In the guide to ACRC storage and Nextflow, what should stageInMode be set to so that files are copied from SOD to scratch?

** Opening PASSAGE PROVIDED block **

Each individual is allocated 1.5tb on $HOME/scratch and 200gb in $HOME. The cluster nodes only have access to data on scratch, so all data including databases should be on scratch. However, files in scratch folders gets removed periodically, so data should be moved to the DATA folder once the analysis is complete to avoid data loss. Note: Even if you place softlink to DATA in the scratch folder, because the nodes aren't able to access DATA, the links break. To check quota, use the following command:

mmlsquota -u <username> --block-size=auto fs-hpc
du -ah --max-depth=1 .

Managing intermediate file#

Guide To work around the space limits of ACRC, keep files in ~/DATA. Let nextflow copy the input files to ~/scratch, run the pipeline, and delete the input/intermediary files afterwards (copy, run, delete). There are a couple issues however. 1) The cluster does not have access to files on ~/DATA (a.k.a SOD). * Therefore, the copy must be run locally, while the run and delete steps can be run on the cluster. * Each process can only be run on a single tytpe of executor, so copy, run and delete must be run as separate processes. * Because nextflow stages files as symbolic links by default, set stageInMode as copy to copy files from SOD to scratch. 2) Since each step is run as separate processes, parallelizing is not straightforward. The pipeline will copy all the data to scratch first and fill up the space, defeating the whole point of this step. * Because there is no way to start another copy of the full pipeline (copy, run, remove) only after the current one ends, instead, set submitRateLimit to limit the number of times the copy process can run in a set amount of time. The time should be roughly the time it takes to run the full pipeline. 3) Nextflow will only clean up the work folder after all the pipeline is completed for all samples. To delete files immediately after an individual sample run is complete, make sure the full pipeline has run, manually search for the copied files in the work folder, and replace them with pseudo empty files.

Bugs#

Executor scope#

The follow scope in the config file (does not work)[https://stackoverflow.com/questions/71210622/problems-with-partitions-slurm-nextflow]. To define cpus, memory, queue and time, specify them in the process scope instead.

executor {
      name = 'slurm'
      queueSize = 3
      cpus = 16
      memory = 32.GB
      queue = 'normal' //normal, express, long
      time = '23:59:59' //hh:mm:ss
}

** Closing PASSAGE PROVIDED block **
** Opening DATA FOR REVIEW block **

{"formula": "Sc2SiS", "sg": "Cmcm", "case": "Ge substituting for Si, 1 in 8", "xc": "HSE06", "density of states within about 0.4 eV of the Fermi energy [states/eV per atom]": 0.388}
{"formula": "NiSi", "sg": "No. 59", "xc": "TM", "density of states within about 0.4 eV of the Fermi energy [states/eV per atom]": 0.270}
{"formula": "Ti2GaC MAX phase", "sg": "No. 194", "xc": "HSE06", "density of states within about 0.4 eV of the Fermi energy [states/eV per atom]": 0.270}
{"formula": "Zr8CO3", "sg": "No. 12", "xc": "HSE06", "density of states within about 0.4 eV of the Fermi energy [states/eV per atom]": 0.441}
{"formula": "Co2Pt4AuCu", "sg": "No. 99", "case": "Fe replacing Co (site 2 of 2), 25% Fe doping", "xc": "r²SCAN", "density of states within about 0.4 eV of the Fermi energy [states/eV per atom]": 0.660, "spin polarization near the Fermi level [%]": -36.22, "net magnetic moment of the simulation cell (spin only) [μ_B]": 11.62, "largest local spin magnetic moment μ_spin [μ_B]": 3.345}
{"formula": "MgIn2VO6", "sg": "R3", "case": "neutral V vacancy, 40-atom cell", "xc": "HSE06", "density of states within about 0.4 eV of the Fermi energy [states/eV per atom]": 0.089, "spin polarization near the Fermi level [%]": -89.18, "net magnetic moment of the simulation cell (spin only) [μ_B]": 1, "largest local spin magnetic moment μ_spin [μ_B]": 0.282}
{"formula": "Rh5Pt2", "sg": "I4/mmm", "xc": "HSE06", "density of states within about 0.4 eV of the Fermi energy [states/eV per atom]": 0.982}
{"formula": "W", "sg": "No. 223", "case": "Na substitutional (14-fold site), 1 of 32 replaced", "xc": "PBEsol", "density of states within about 0.4 eV of the Fermi energy [states/eV per atom]": 0.479}
{"formula": "Hf5CN4", "sg": "No. 139", "xc": "PBEsol", "remark": "doubtful", "density of states within about 0.4 eV of the Fermi energy [states/eV per atom]": 0.252}
{"formula": "NbW8", "sg": "No. 139", "xc": "r²SCAN", "density of states within about 0.4 eV of the Fermi energy [states/eV per atom]": 0.380}
{"formula": "SnGe5", "sg": "No. 164", "case": "neutral Sn vacancy defect, 36 atoms/cell", "xc": "r²SCAN", "density of states within about 0.4 eV of the Fermi energy [states/eV per atom]": 0.168}
{"formula": "Ta4NbW11Ge4Si28", "sg": "No. 107", "xc": "r²SCAN", "density of states within about 0.4 eV of the Fermi energy [states/eV per atom]": 0.219}
{"formula": "CaIrNi", "sg": "C2/m", "case": "neutral Ir-on-Ni antisite, 36-atom cell", "xc": "HSE06", "density of states within about 0.4 eV of the Fermi energy [states/eV per atom]": 0.437}
{"formula": "MnIrCoAl", "sg": "No. 216", "xc": "PBEsol", "density of states within about 0.4 eV of the Fermi energy [states/eV per atom]": 0.598, "spin polarization near the Fermi level [%]": 79.85, "largest local spin magnetic moment μ_spin [μ_B]": 2.895}
{"formula": "Ge2Si7C3", "sg": "No. 8", "xc": "r2SCAN-L", "density of states within about 0.4 eV of the Fermi energy [states/eV per atom]": 0.097}
{"formula": "Sr2Al3Sn", "sg": "No. 166", "case": "Si replacing Al, 1 of 12 replaced", "xc": "PBEsol", "density of states within about 0.4 eV of the Fermi energy [states/eV per atom]": 0.416}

Simulation summary

We ran r2SCAN+rVV10 on Bi2 I2 S1 Te1 (No. 6) and found that its average Bi Bader charge is 1.09 e, its average Te Bader charge is -0.42 e, its average S Bader charge is -0.85 e and its average I Bader charge is -0.46 e. When Ca8P5Br (I-4) is calculated with r²SCAN, the heat of formation is -1.47 eV atom⁻¹. When LuPdAl (P-62m) is calculated with r²SCAN, the 3p-projected electron count per Al site in the occupied bands is 2.3 and the centroid of the occupied Al 3p PDOS (E_F = 0) is -2.82 eV. When Ti1 Zr2 (No. 63) is calculated with r²SCAN, the EFG V_zz (Ti) is 1.48 ×10²¹ V/m², the Ti-site field-gradient asymmetry parameter is 0.14, the abs(C_Q) for Ti is 8.86 MHz and the highest-frequency Ti NQR line is 1.89 MHz. We ran r2SCAN+rVV10 on Br5 Nd1 Sm1 (No. 11) and found that its spacing between the uppermost valence band and the next one of like spin is 0.00 eV. When 51R-silicon carbide (No. 160) is calculated with r²SCAN, the electron effective mass for density of states calculations is 1.3 m₀, the effective DOS N_c (T = 300 K) is 3.7e+19 per cm³, the gap to the next-higher conduction band is 0.03 eV, the hole effective mass is 1.5 m₀, the hole density-of-states effective mass is 2.3 m₀ and the N_V (300 K) is 8.7e+19 per cm³. When SiC (6H, P63mc) is measured, the hole mass is 1 m_e. We ran r²SCAN on ScPd3 (P63/mmc) and found that its heat of formation is -0.85 eV atom⁻¹. We ran r2SCAN+rVV10 on Ba2 Cu1 S3 (No. 71) and found that its 5p-projected electron count per Ba site in the occupied bands is 6.0, its centroid of the occupied Ba 5p PDOS (E_F = 0) is -12.57 eV, its 3d-projected electron count per Cu site in the occupied bands is 9.6, its centroid of the occupied Cu 3d PDOS (E_F = 0) is -2.94 eV, its 3p-projected electron count per S site in the occupied bands is 5.2 and its centroid of the occupied S 3p PDOS (E_F = 0) is -2.45 eV. When Cu14 Pt1 Zn1 (No. 38) is calculated with r²SCAN, the shortest Cu–Cu distance is 2.51 Å and the distance between the nearest platinum and zinc atoms is 2.54 Å. We ran HSE06 on Cs2 Ho1 Se4 Y1 (No. 10) (remark: 4f levels left out) and found that its calculated VBM–CBM gap is 2.59 eV. When the 121Sb Mössbauer parameters of La5 Sb2 Te2 (No. 64) is calculated with r2SCAN+rVV10, the isomeric shift of Sb referred to InSb is 1.25 mm/s, the quadrupolar coupling constant at the Sb nucleus is 2.34 mm/s, the EFG V_zz (Sb) is -5.34 ×10²¹ V/m² and the Sb-site field-gradient asymmetry parameter is 0.15. When Al3 Ru4 Sc2 (No. 164) is calculated with r²SCAN, the dip position in the reflection spectrum is 410 nm and the reflectance at the dip is 44 %.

BLYP predicts that the (100) facet of SrZn2InGa [Imm2] (8.7-Å-thick slab) has a work function of 2.62 eV.

r²SCAN+D3(BJ) gives the (100) facet of ScHfIr2 [I4/mmm] (6.6-Å-thick slab) a work function of 4.31 eV.

DFT (r2SCAN) predicts that the (110) facet of OsAl [Pm-3m] (6.4-Å-thick slab) has a work function of 4.87 eV.

BEEF-vdW predicts that the (100) facet of Ti2NbAl5 [I4/mmm] (9.8-Å-thick slab) has a work function of 4.37 eV.

DFT (r2SCAN) gives the (010) facet of PdIn2 [Fddd] (12.3-Å-thick slab) a work function of 4.06 eV.

DFT-LDA predicts that a (010) film of Ca2AlSi (about 11 Å thick (on the ordered crystal's own axes), with Li for the outermost Ca) has a work function of 3.76 eV.

r²SCAN+SOC gives the (010) facet of RuRhPtAl3 [Amm2] (6.2-Å-thick slab) a work function of 4.87 eV.

HSE03 gives the (110) facet of MnCo5 [P4/mmm] (5.2-Å-thick slab) (remark: doubtful) a work function of 4.17 eV.

r²SCAN+rVV10 predicts that the (11-20) facet of Cr2Mn [P-3m1] (9.8-Å-thick slab) has a work function of 5.07 eV.

DFT (r2SCAN) gives the (100) facet of PdNiAu6 [I4/mmm] (4.0-Å-thick slab) (remark: doubtful) a work function of 5.30 eV.

HSE06+D3(BJ) gives a sheet of TaWS3Se [Cm] (2 layers) (remark: doubtful) a work function of 6.08 eV.

DFT (PBEsol) gives the (100) facet of GaAlAs2 [Imm2] (3.7-Å-thick slab) a work function of 5.46 eV.

hybrid DFT (HSE06) gives the (110) surface of ZrAg2In [P4mm] (9.0 Å film) a work function of 4.00 eV.

DFT (r2SCAN) predicts that a (110)-cut slab of Ag3Cu (t_film ≈ 8 Å, surface ∥ parent {100}_cubic, outermost Ag → Cd) (remark: doubtful) has a work function of 4.13 eV.

DFT (r2SCAN) predicts that the (11-20) facet of LaYCu2Si2 [P-3m1] (4.1-Å-thick slab) (remark: doubtful: the cells may differ in a second way, such as a distortion that only some of them made, so their differences needn't come from the stated change) has a work function of 2.97 eV.

hybrid DFT (HSE06) predicts that the (101) facet of Ag9Cu [P4/mmm] (11.3-Å-thick slab) (remark: doubtful) has a work function of 4.07 eV.

DFT (r2SCAN) predicts that the (11-20) facet of MgPt2Zn2Ga2 [R-3m] (6.5-Å-thick slab) has a work function of 4.45 eV.

HSE12s predicts that the (001) facet of VGe2O6 [C2/c] (10.4-Å-thick slab) (remark: doubtful: this k-mesh is coarse for a metal) has a work function of 6.75 eV.

rev-vdW-DF2 gives a two-dimensional (2D) nanosheet of SnMoSe3Te [Pm] (2-layer) (remark: doubtful) a work function of 5.50 eV.

HISS gives the (110) surface of MnFeNiGa [F-43m] (4.0 Å film) (remark: doubtful) a work function of 4.10 eV.

vdW-DF-cx predicts that the (111) facet of MnIr3 [Pm-3m] (6.5-Å-thick slab) has a work function of 4.97 eV.

MS-B86bl gives a two-dimensional (2D) nanosheet of TaCoTe5 [Cmcm] (number of layers: 1) a work function of 4.80 eV.

rMS-RPBEl gives the (010) facet of Ti5As2S [Pbam] (15.1-Å-thick slab) a work function of 3.49 eV.

DFT (PBEsol) predicts that the (11-20) facet of Nb4AlGeC2 [P-6m2] (6.3-Å-thick slab) has a work function of 3.83 eV.

DFT (r2SCAN) gives the (100) facet of Ca2Ir2Ni [Immm] (8.7-Å-thick slab) a work function of 3.25 eV.

DFT (r2SCAN) predicts that Bi substituting for Se (next to 3 Sn) in a sheet of Sn3TeSe8 (1 in 24) (remark: doubtful) has a work function of 5.85 eV.

hybrid DFT (HSE06) gives the (110) surface of MgNbCo2 [P4/mmm] (6.4 Å film) (remark: doubtful) a work function of 4.30 eV.

v2-sregTM gives the (10-10) facet of Hf2GaN [P63/mmc] (13.8-Å-thick slab) a work function of 4.03 eV.

hybrid DFT (HSE06) predicts that the (100) facet of PtCu2Al [I-4m2] (7.5-Å-thick slab) has a work function of 4.56 eV.

vdW-DF3-opt1 predicts that the (010) facet of La5PAs4 [Immm] (9.1-Å-thick slab) has a work function of 3.83 eV.

DFT (r2SCAN) predicts that a neutral Rh vacancy in a sheet of Nb2RhS6 (supercell of 45 atoms) has a work function of 6.18 eV.

HSEsol predicts that the (001) surface of Au6Ag5In [Immm] (18.2 Å film) has a work function of 4.58 eV.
{"formula": "CoFe", "sg": "Fd-3m", "xc": "PBEsol", "net moment [μB/atom]": 2.08, "expt.": "CoFe (ordered CsCl type, Pm-3m): saturation moment per atom 2.5 μB (298 K, atomically ordered, approximate value)"}
{"formula": "Co3Ni5B4", "sg": "Amm2", "xc": "PBEsol", "net moment [μB/atom]": 0.15}
{"formula": "WVO4 (tungsten vanadium oxide)", "sg": "Cmmm", "case": "+0.5% [010] uniaxial strain", "xc": "PBE", "net moment [μB/atom]": 0.35}
{"formula": "VNbO4 (vanadium niobium oxide)", "sg": "Cmmm", "xc": "PBE", "net moment [μB/atom]": 0.30}
{"formula": "Cs2AgCrCl6 (cesium silver chromium chloride)", "sg": "P-3m1", "case": "ε = +2% along [11-20], all other strain components zero", "xc": "HSE06", "net moment [μB/atom]": 0.30}
{"formula": "LiCoZr2F11 (lithium cobalt zirconium fluoride)", "sg": "C2/m", "xc": "r2SCAN", "net moment [μB/atom]": 0.20}
{"formula": "CdCoO2 (cadmium cobalt oxide)", "sg": "R-3m", "case": "-3.6% (11-20) biaxial strain", "xc": "r2SCAN", "net moment [μB/atom]": 0.75}
{"formula": "VSiCSn", "sg": "P3m1", "xc": "PBEsol", "net moment [μB/atom]": 0.77}
{"formula": "Y2NiSi4O12", "sg": "C2/m", "xc": "PBE+U", "net moment [μB/atom]": 0.10}
{"formula": "Ba2CoP2O8", "sg": "C2/m", "xc": "r2SCAN", "net moment [μB/atom]": 0.00}
{"formula": "SrBiFeMnO6", "sg": "R3", "case": "-4.5% uniaxial strain along [0001], other dimensions held", "xc": "PBE", "net moment [μB/atom]": 0.80}
{"formula": "MnSe (manganese selenide)", "sg": "F-43m", "case": "AFM, alternating (111) planes", "xc": "AM05", "net moment [μB/atom]": 0.00}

** Closing DATA FOR REVIEW block **

EXERCISE ANSWER: copy